Field Type Description
admin_area_2 string Province/State name
admin_area_3 string District name (optional)
indicator_common_id string Indicator code
year integer Calendar year
period_id integer YYYYMM format
count_sum numeric Actual service count
count_expect_sum numeric Expected service count

Processing Steps

1. Upload & Validation

# Detect admin level
detected_level <- if("admin_area_3" %in% names(data)) "3" else "2"

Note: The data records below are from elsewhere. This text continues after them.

First-principles data

formula	symmetry	functional	strongest IR peak position [cm⁻¹]	intensity of the strongest infrared line [km/mol]	total infrared intensity [km/mol]	highest infrared-active longitudinal optical mode frequency [cm⁻¹]	experiment
Sr3Ta2O8	C2/c	DFT-r2SCAN	286	1309	9467	777	-
CaMn2SnO6	R3	r2SCAN+U and HSE06	464	2691	7660	629	-
AgCuAl2O4	P-6m2	DFT-r2SCAN	493	3276	5353	855	-
ZnS	P3m1	DFT-r2SCAN	274	345	535	343	ZnS (β, F-43m): zone-centre LO phonon = 352 cm⁻¹
Sc4N2S3	C2/m	DFT-r2SCAN	649	3996	11744	795	-
CaCuGe2O6	C2/c	r2SCAN and HSE06	750	1118	5948	873	-
lanthana	R-3c	DFT-r2SCAN	225	2513	4948	546	-
pyrite-type CdS2	-	DFT-r2SCAN	145	366	554	240	-
C7H7ClCoN2O4	C2/c	r2SCAN+rVV10 and HSE06	1629	2658	6285	3273	-
AgV2O6	P-1	r2SCAN and HSE06	723	4769	15028	932	-
YNi(SO4)(OH)3	Pnma	r2SCAN+U and HSE06	1099	980	8830	3641	-
ScAsO3	R3m	DFT-r2SCAN	566	2344	4440	765	-
neodymium(III) perchlorate	P63/m	DFT-r2SCAN	1053	3396	9416	1297	-
Cu2ZnSiTe2S2	Fmm2	DFT-r2SCAN	417	611	1981	444	-
Mg31ZnO32	Pm-3m	DFT-r2SCAN	396	34920	38108	715	-
tetragonal lanthanum oxyfluoride	-	DFT-r2SCAN	285	1173	1855	544	-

First-principles data

With HSE06, we obtain for CSi [Ama2] a density of states N(E) averaged over approximately EF ± 0.4 eV of 0.134 states/eV per atom. Calculations on CuHfIr [Cmcm] (-0.75% biaxial strain in the (010) plane) with SCAN+rVV10 yield a calculated band gap of 0.00 eV. Calculations on Pb4SeS2Te [C2/m] with vdW-DF3-opt2 yield a calculated band gap of 0.49 eV. With r2SCAN, we obtain for TaCo2B2 [I4/mmm] a density of states N(E) averaged over approximately EF ± 0.2 eV of 0.496 states/eV per atom. Calculations on AsNbP2Ta2 [Amm2] (-3% uniaxial strain along [001], other dimensions held) with r2SCAN (remark: without LO-TO splitting) yield a top zone-centre optical mode of 390 cm-1. Calculations on Ag4Cu [I4/mmm] with HSE12 yield a volume of 16.6 A^3/atom. Calculations on Hf3PtSe6Te2 [P2/m] with HSE06+D3(BJ) yield a heat of formation of -1.15 eV per atom. With r2SCAN, we obtain for AsCsGaH [P3m1] (on the lattice of CsGaPH) a lowest optical phonon frequency at Γ (imaginary shown as negative) of 68.81 cm-1, an average ε∞ of 6.783 and a long-wavelength index of refraction (isotropic average) of 2.604. With PBEsol+DMFT, we obtain for PdPtSr2 [R3m] a largest local d moment surviving at long times in the paramagnet of 0.032 Bohr magnetons, a largest instantaneous d-shell magnetic moment of 0.530 Bohr magnetons and a quasiparticle mass enhancement factor m*/mb of 1.009. With PET-OMAD-S+D3(BJ) (machine-learned potential), we obtain for PtS6SnZr [P3m1] (+0.75% shear strain between [1-100] and [0001]) (remark: doubtful: it relaxed to a cell whose proportions differ from the given one's by over 8%) an elastic strain energy of 0.077 meV atom⁻¹ and a shear component of the stress tensor of 0.174 GPa. With rSCAN, we obtain for Hf2MoRu [P4/mmm] a volume of 17.4 A^3/atom. Calculations on B4P3Sb [P3m1] with LDA yield a lowest optical phonon frequency at Γ (imaginary shown as negative) of 109.4 cm-1.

AgAl3 (space group P-6m2) by DFT (LDA) → density of states N(E) averaged over approximately E_F ± 0.2 eV 0.370 states/eV per atom
FeNiB2 (space group Pmn21), (100) surface, 9.2 Å film by DFT-PBE (remark: doubtful: it includes the strain energy of another functional's geometry) → specific surface energy 2.99 J/m²
TaNbB2 (010) (space group #38), film 8.2 angstroms in thickness by DFT-PBEsol → WF 4.18 eV
NiAs-type MnSb (11-20), film 8.2 angstroms in thickness by DFT-PBE → magnetic moment 1.65 μB/atom
Mg2CdIn2SiO8 (space group #8) by rSCAN → average electron effective mass 0.29 m0
TiO2, (100) film, about 9 Å thick, with Te for the outermost O by DFT-PBE → WF 4.63 eV
Li4Mg2SiSn (space group #35), V(Li) (q = 0) center (site 1 of 5), pure-element reservoirs, 32-atom supercell by DFT-PBEsol → defect formation energy 0.22 eV
RuO2 (space group #136), F(i) (q = 0) center, O-rich limit, 24-atom supercell by DFT-PBE (remark: doubtful: it includes the strain energy of another functional's geometry) → defect formation energy 2.18 eV
PaSO (space group #216) by MACE-MPA-0 (machine-learned potential) → volume 18.4 A^3/atom
3C-SiC (space group F-43m), neutral C vacancy, 32-atom cell, Si-rich by DFT-PBEsol (remark: doubtful: the cell isn't fully relaxed) → defect formation energy 4.15 eV
Ga5InN6 (space group #156), V(N) (q = 0) center (site 5 of 6), 48-site supercell by PBE0 (remark: doubtful) → total magnetic moment per cell 0.994 μB
Pb3C2Ge (11-20) (space group #156), film 8.0 angstroms in thickness by DFT-PBE → conduction band minimum below the vacuum level 4.13 eV
Zn5SeTe4 (space group Imm2), (100) surface, 8.5 Å film by DFT-PBEsol → specific surface energy 0.34 J/m²
Ba3CaRu2O9 (space group P63/mmc), neutral Ba vacancy (site 1 of 2), 30-atom cell by DFT (r2SCAN) → average outward breathing displacement of the defect's nearest neighbours 0.035 Å, maximum host-atom displacement 0.202 Å
Ti2TaNbAl12 (space group #47) by rSCAN → density of states N(E) averaged over approximately E_F ± 0.4 eV 0.291 states/eV per atom
rhombohedral Bi (11-20) (space group #166), film 11.5 angstroms in thickness by DFT-PBE (remark: doubtful) → WF 4.23 eV [experiment: Bi (R-3m): work function 4.25 eV (photoelectric)]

crystal & space group & case & functional & remark & result \\
\hline
ScAgP2Se6 & - & S substituting for Se in a sheet, 1 in 18 & HISS & - & calculated widest DOS gap near the Fermi level E$_{F}$ 3.105 eV; calculated energy gap between occupied and unoccupied states 3.105 eV \\
InGa2Al4P7 & Imm2 & neutral P vacancy (site 6 of 7), 28-atom cell & DFT-HSE06 & - & calculated widest DOS gap near the Fermi level E$_{F}$ 1.049 eV; calculated energy gap between occupied and unoccupied states 0.000 eV \\
trigonal KLiPdCl$_{6}$ & P312, No. 149 & neutral Cl self-interstitial, calculated in a cell of 27 atoms & DFT-HSE06 & - & calculated widest DOS gap near the Fermi level E$_{F}$ 1.591 eV; calculated energy gap between occupied and unoccupied states 0.091 eV; total spin moment per cell 1 μB; largest atomic spin magnetic moment 0.288 μB \\
W2Mo2S7Te & Pm & Br substituting for Te, 1 in 4 & HSE06+D3(BJ) & - & calculated widest DOS gap near the Fermi level E$_{F}$ 1.234 eV; calculated energy gap between occupied and unoccupied states 0.000 eV \\
PbCO2Cl & C2/m & P substituting for C, 1 in 8 & DD-r²SCANH & doubtful: the cell's symmetry or starting geometry may have kept it from a lower structure & calculated widest DOS gap near the Fermi level E$_{F}$ 2.867 eV; calculated energy gap between occupied and unoccupied states 2.867 eV; largest atomic spin magnetic moment 0.093 μB \\
tetragonal Rb$_{2}$NiCl$_{5}$ & I4mm, No. 107 & Ba-on-Rb substitution, 1 in every 8 substituted & r²SCANh & - & calculated widest DOS gap near the Fermi level E$_{F}$ 0.934 eV; calculated energy gap between occupied and unoccupied states 0.326 eV; total spin moment per cell 5 μB; largest atomic spin magnetic moment 1.422 μB \\
monoclinic HfGeSiN$_{4}$ & Cm, No. 8 & - & DD-r²SCANH & - & calculated widest DOS gap near the Fermi level E$_{F}$ 3.305 eV; calculated energy gap between occupied and unoccupied states 3.305 eV \\
Cs3MnO3 & P1 & neutral Cs vacancy (5-fold site), 28-atom cell & DFT-r2SCAN & - & calculated widest DOS gap near the Fermi level E$_{F}$ 0.830 eV; calculated energy gap between occupied and unoccupied states 0.830 eV \\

{"compound": "Ra2YMoO6", "space_group": "Fm-3m", "method": "PBEsol+U", "computed energy band gap [eV]": 0.00}
{"compound": "TiNi2In", "space_group": "Fm-3m", "experiment": "formation enthalpy -114 kJ/mol (298 K, direct reaction calorimetry)", "method": "AM05", "remark": "doubtful: it includes the strain energy of another functional's geometry", "formation enthalpy [eV per atom]": -0.39}
{"compound": "Cu₂In", "space_group": "Fd3̄m", "experiment": "Cu2In (η, P63/mmc): formation enthalpy -24 kJ/mol", "method": "rMS-RPBEl", "formation enthalpy [eV per atom]": -0.04}
{"compound": "Ba₂AsI", "space_group": "R3̄m", "method": "SG4", "VRH shear modulus G [GPa]": 14.15, "modulus of elasticity (Hill average) [GPa]": 35.92, "single-crystal elastic constant C11 [GPa]": 47.99, "single-crystal elastic constant C12 [GPa]": 15.30, "single-crystal elastic constant C13 [GPa]": 17.96}
{"compound": "rock-salt PbTe", "space_group": "Fm3̄m", "system": "+3.6% uniaxial strain along [111]", "experiment": "unstrained PbTe (rocksalt, Fm-3m): smallest direct gap 0.32 eV (300 K)", "method": "DD-RSH-CAM", "computed minimum direct band gap [eV]": 0.993}
{"compound": "Ga₃PAsSb", "space_group": "Imm2", "method": "sX-LDA", "computed minimum direct band gap [eV]": 0.702}
{"compound": "Ga₃BP₄", "space_group": "R3m", "method": "GGA-PBEsol", "bulk modulus B0 [GPa]": 96}
{"compound": "CsKS", "space_group": "F4̄3m", "method": "GGA-PBEsol", "remark": "doubtful", "directional harmonic mean hole mass ⟨1/mh*⟩⁻¹ [m0]": 2.155}
{"compound": "CoPt₈", "space_group": "I4/mmm", "method": "PET-OMat-S (machine-learned potential)", "lowest zone-center optical phonon frequency (negative if imaginary) [cm⁻¹]": 86.01}
{"compound": "CsHgBrICl", "space_group": "P2₁/m", "method": "r²SCAN", "computed energy band gap [eV]": 2.51}
{"compound": "Al₂In₂AsBi₃", "space_group": "Pmm2", "method": "GGA-PBEsol", "V/N [Å^3/atom]": 32.2}
{"compound": "Sn4SiS4Se6", "space_group": "P3m1", "method": "PET-OMAD-S+D3(BJ) (machine-learned potential)", "lowest zone-center optical phonon frequency (negative if imaginary) [cm⁻¹]": 18.57}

{"formula": "rhombohedral AlGaIn2S6", "sg": "#146", "xc": "GGA-PBE", "directionally averaged hole effective mass (harmonic mean) [m₀]": 0.662}
{"formula": "GeSi7", "sg": "P-4m2", "xc": "r²SCAN", "directionally averaged hole effective mass (harmonic mean) [m₀]": 0.207}
{"formula": "cubic dimagnesium plumbide", "sg": "#225", "case": "at 4 GPa", "xc": "mBJ", "remark": "doubtful: the gap is so narrow that the bands may be inverted", "directionally averaged hole effective mass (harmonic mean) [m₀]": 0.127, "measured": "Mg2Pb (Fm-3m) at ambient pressure: hole mass 0.35 m_e"}
{"formula": "orthorhombic tantalum(V) oxide", "sg": "#59", "case": "+2.25% biaxial strain in the (001) plane, other dimensions held", "xc": "vdW-DF", "directionally averaged hole effective mass (harmonic mean) [m₀]": 2.294}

DFT results

Compound; Space group; Case; Functional; Theoretical min. direct gap [eV]
InAlO3; R3c; (11-20) surface, 5.1 Å film; LDA; 1.707
MgCd3S2Se2; Cm; (010) surface, 8.4 Å film; HSE06@PBE; 2.715
Mg2SnS3 (magnesium tin sulfide); P-3m1, No. 164; (10-10) slab, 16.4 Å film; r²SCAN+D3(BJ); 1.050
zirconium disulfide (ZrS2); P63mc, No. 186; sheet, 2 layers; LDA; 1.504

Calculated properties

Formula; Symmetry; Functional; Intrinsic resistivity at 300 K [μΩ·cm]
NbRh; P21/m; DFT (r2SCAN); 21.9
TiTaZrAl5; P4/mmm; DFT (PBEsol); 17.5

First-principles data

Within LDA, GaO (gallium monoxide) in P4_12_12 is found to have a V/N of 15.9 Å^3/atom.
Within LDA, iridium copper oxide (IrCuO4) in Cmmm (remark: doubtful) is found to have a V/N of 10.0 Å^3/atom.
In2B2PAs3 in Cm (-1.5% isotropic strain within the (010) plane) was studied in PET-OMAD-S (machine-learned potential), where its V/N equals 19.1 Å^3/atom.
Experimentally, unstrained C18H12F4 (P-1) has a volume of 10.41 Å³/atom (183 K, diffraction). Within HSE06+D3, C18H12F4 in P-1 (-2% uniaxial strain along [010]) is found to have a V/N of 10.1 Å^3/atom.
vanadium molybdenum chromium nitride (V2MoCrN4) in P-6m2 was studied in vdW-DF3-opt1, where its V/N equals 8.7 Å^3/atom.
Within r2SCAN, platinum copper phosphide (Pt5CuP) in P4/mmm (uniaxial strain ε = -2.4% along [100]) is found to have a V/N of 14.8 Å^3/atom.
MgCd3SeTe3 in Cm was studied in PET-OMAD-S+D3(BJ) (machine-learned potential), where its V/N equals 31.1 Å^3/atom.
Within r2SCAN, iron nickel palladium antimonide (FeNi4PdSb) in P4/mmm is found to have a V/N of 13.6 Å^3/atom.
Within r2SCAN, ordered TiTa1.5Nb1.5 in Immm is found to have a V/N of 17.8 Å^3/atom.
Within PBEsol, Fe2CrCSn in P4/mmm (+2% isotropic strain within the (001) plane) is found to have a V/N of 11.7 Å^3/atom.
In the lab, unstrained Cr3Ir (Pm-3n) shows a volume of 12.85 Å³/atom (diffraction). Within mBEEF, the Cr-Ir compound Cr3Ir in Pm-3n (+1.5% isotropic strain within the (001) plane) is found to have a V/N of 12.0 Å^3/atom.
MgLa2NbO6 in R-3 was studied in PBEsol, where its V/N equals 12.5 Å^3/atom.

First-principles data

Q: What does DFT-r2SCAN give for orthorhombic MgPt₂Si (space group Cmcm)?
A: The field gradient Vzz (Mg) is 0.85 ×10²¹ V/m², the field gradient's asymmetry (Mg) is 0.45, the quadrupole coupling size (Mg) is 4.07 MHz, the highest NQR line (Mg) is 1.18 MHz, the field gradient Vzz (Si) is -2.23 ×10²¹ V/m² and the field gradient's asymmetry (Si) is 0.53.

Task: estimate the DFT-r2SCAN result for EuCo2Ga8 (space group Pbam).
Answer: field gradient Vzz (Eu) -7.54 ×10²¹ V/m², field gradient's asymmetry (Eu) 0.49, quadrupole coupling size (Eu) 165 MHz and highest NQR line (Eu) 47.3 MHz

Q: What does DFT-r2SCAN give for tetragonal Ca₂AgGe (space group P4/mmm)?
A: The field gradient Vzz (Ge) is -11.2 ×10²¹ V/m², the field gradient's asymmetry (Ge) is 0.00, the quadrupole coupling size (Ge) is 53.2 MHz and the highest NQR line (Ge) is 8.86 MHz.

Q: What does r²SCAN+rVV10 give for Y8Si3PTe3 (space group R-3m)?
A: The field gradient Vzz (Si) is 0.49 ×10²¹ V/m², the field gradient's asymmetry (Si) is 0.22, the field gradient Vzz (P) is 0.39 ×10²¹ V/m², the field gradient's asymmetry (P) is 0.00, the field gradient Vzz (Te) is -3.22 ×10²¹ V/m² and the field gradient's asymmetry (Te) is 0.45.

Task: estimate the DFT-r2SCAN result for monoclinic AgCuPO₄ (space group P2₁/c).
Answer: field gradient Vzz (P) -2.18 ×10²¹ V/m² and field gradient's asymmetry (P) 0.89

Q: What does r²SCAN+rVV10 give for triclinic C₅H₁₁NO₅S (space group P-1)?
A: The field gradient Vzz (N) is -10.1 ×10²¹ V/m², the field gradient's asymmetry (N) is 0.37, the quadrupole coupling size (N) is 4.99 MHz, the highest NQR line (N) is 4.20 MHz, the field gradient Vzz (S) is 5.96 ×10²¹ V/m² and the field gradient's asymmetry (S) is 0.45.

Task: estimate the r²SCAN+rVV10 result for monoclinic K₃Tl₂AgBr₆ (space group C2/m).
Answer: field gradient Vzz (Tl) 2.88 ×10²¹ V/m², field gradient's asymmetry (Tl) 0.20, field gradient Vzz (Ag) -1.07 ×10²¹ V/m² and field gradient's asymmetry (Ag) 0.04

Q: What does DFT-r2SCAN give for Sr3La2N4 (space group C2/m)?
A: The field gradient Vzz (La) is -34.5 ×10²¹ V/m², the field gradient's asymmetry (La) is 0.50, the quadrupole coupling size (La) is 172 MHz and the highest NQR line (La) is 35.9 MHz.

# Validate required columns
required_cols <- c("indicator_common_id", "year", "count_sum", "count_expect_sum")

2. Aggregation

Data is aggregated by admin area and indicator:

summary_data <- data %>%
  group_by(admin_area, indicator_common_id) %>%
  summarise(
    total_actual = sum(count_sum, na.rm = TRUE),
    total_expected = sum(count_expect_sum, na.rm = TRUE)
  )

3. Percent Change Calculation

percent_change = (total_actual - total_expected) / total_expected * 100

4. Geographic Join

Data is joined to GeoJSON boundaries by admin area name:

map_data <- geo_data %>%
  left_join(summary_data, by = c("name" = "admin_area"))

5. Name Cleaning

Area names are cleaned for display:

# Remove prefixes: "nu ", "su ", etc.
name <- gsub("^[a-z]{2,3} ", "", name)

# Remove suffixes: " Province", " Region", etc.
name <- gsub(" Province$", "", name, ignore.case = TRUE)

Geographic Boundaries

GeoJSON Files

Located in data/geojson/:

  • cameroon_backbone.geojson
  • drc_backbone.geojson
  • ethiopia_backbone.geojson
  • ... (one per country)

Structure

{
  "type": "FeatureCollection",
  "features": [
    {
      "type": "Feature",
      "properties": {
        "name": "Nord Ubangi",
        "level": "2"
      },
      "geometry": { ... }
    }
  ]
}

Performance Notes

  • GeoJSON files range from 1-26 MB
  • Files are stored with Git LFS
  • Boundaries are loaded once per country selection